Monthly Archives: July 2014

Don’t Get Married

I split up from my ex because she had a bad habit of wanting to fight all the time. Not “frequently”, but all the time. Once we had a fifteen hour fight about almost nothing. Every time it came close to being resolved, she’d branch out to another pointless argument that didn’t make sense. It didn’t matter; she wasn’t done fighting yet.

At about 4:15 the next day, I finally got her to agree to a temporary break in the fighting.

What was it all about? Nothing. She just wanted attention and would do anything to get it. I asked a few coworkers if they had been through the same type of drama – and all of them had experienced the same thing. It was becoming more, not less, common.

Before the modern age of bitchiness being elevated to a core value among American women, there used to be a preparation for marriage that included a clear definition of roles.

First, men are very inclined toward aggression and assertiveness. To be married and have a family, a man must keep his aggression in check. He must  be reasonable and able to listen and compromise. Since the 1970s, men have learned to do this for the most part. There are still dickhead guys who treat their women badly, but there are a lot less of those.

Second, women are inclined to hysterics and extreme emotion and have to keep that in check if they are going to live with a man or successfully raise male children. Since the 1970s and the advent of pop culture feminism, that is no longer the rule. Women are encouraged to be overly emotional, bitchy and assertive. They are men with no accountability and basically live their lives based on feelings instead of logic.

How does this work in marriage? Well, once my ex got this insane idea that I was cheating on her. It was right during sex. I was on top of her going at it and she accused me of cheating and kept asking if I was “doing” her friend. We had to stop and listen to her vent. When she realized how histrionic and stupid she was being, there was no apology. We just moved on.

I’ve heard other guys talk about their women throwing a huge fit over a misunderstanding, completely ruining someone’s birthday or special event. My own mother used to get upset while we were at a church function or shopping mall about something that popped up in her memory. Instead of addressing the issue later, she was say “Oh yes! I have a bone to pick with you!” and she’d throw a big fit as loudly as possible.
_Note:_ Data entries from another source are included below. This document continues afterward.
| Formula | Symmetry | Case | Functional | Result |
|---|---|---|---|---|
| C11b molybdenum digermanide | - | - | LDA | near-Fermi-level density of states (DOS, window half-width ≈ 0.2 eV) 0.221 states/eV per atom; average vF 4.135 10⁵ m/s; G_VRH 146.6 GPa; modulus of elasticity (Hill average) 347.6 GPa; C11 342.1 GPa; C12 119.9 GPa |
| Mn3N | P6322 | +1.6% biaxial strain in the (10-10) plane | r2SCAN | near-Fermi-level density of states (DOS, window half-width ≈ 0.2 eV) 0.435 states/eV per atom; maximum atom-resolved spin moment 3.228 μB; strain energy per atom 4.717 meV per atom; mean in-plane stress σ∥ (positive = tensile) 4.327 GPa |
| orthorhombic Cu2SnTe3 | #44 | under biaxial strain of +1.5% in the (010) plane, other dimensions fixed | r2SCAN+SOC | near-Fermi-level density of states (DOS, window half-width ≈ 0.2 eV) 0.106 states/eV per atom; strain energy per atom 4.657 meV per atom; mean in-plane stress σ∥ (positive = tensile) 1.654 GPa |
| Mn2RuAuSb2 | P-4m2 | +3% uniaxial strain along [110] | WC | near-Fermi-level density of states (DOS, window half-width ≈ 0.2 eV) 0.507 states/eV per atom; spin polarization near the Fermi level 54.48 %; maximum atom-resolved spin moment 3.607 μB |
| monoclinic ordered W0.6Mo0.4N | #8 | biaxial ε∥ = -0.5%, (001) plane | r2SCAN | near-Fermi-level density of states (DOS, window half-width ≈ 0.2 eV) 0.512 states/eV per atom; strain energy per atom 1.122 meV per atom; mean in-plane stress σ∥ (positive = tensile) -3.336 GPa |
| Mn2CrGeS6 | R3 | +3% uniaxial strain along [0001] | HSE06 | near-Fermi-level density of states (DOS, window half-width ≈ 0.2 eV) 0.160 states/eV per atom; spin polarization near the Fermi level 42.25 %; maximum atom-resolved spin moment 3.821 μB |
| rhombohedral Pt2AuSn4 | #166 | biaxial ε∥ = +2%, (0001) plane | PBEsol | near-Fermi-level density of states (DOS, window half-width ≈ 0.2 eV) 0.331 states/eV per atom; strain energy per atom 9.413 meV per atom; mean in-plane stress σ∥ (positive = tensile) 3.540 GPa |
| cubic BaCaSnBiO6 | #216 | under an applied pressure of 9 GPa | r2SCAN | near-Fermi-level density of states (DOS, window half-width ≈ 0.2 eV) 0.103 states/eV per atom |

Women have given up on keeping their behavior under control. Sure, they’ll behave when you are dating, but once you are established as a couple and ready to get married, you will want to know what is coming. Again and again, I’ve had incredibly happy and satisfying relationships with hookup girls and women I didn’t live with, but once we became a couple, they cut loose.

There was a time when women knew how to behave to keep a guy. Now they can be as awful as they want to be and their men cannot call them out on it. Men cannot “husband” their women anymore. The law is on her side. She’s in control and she knows with a phone call and a false police report she can have you behind bars before you know it.

You can avoid all this by simply not living with a woman or getting married. It’s a trap. Don’t do it.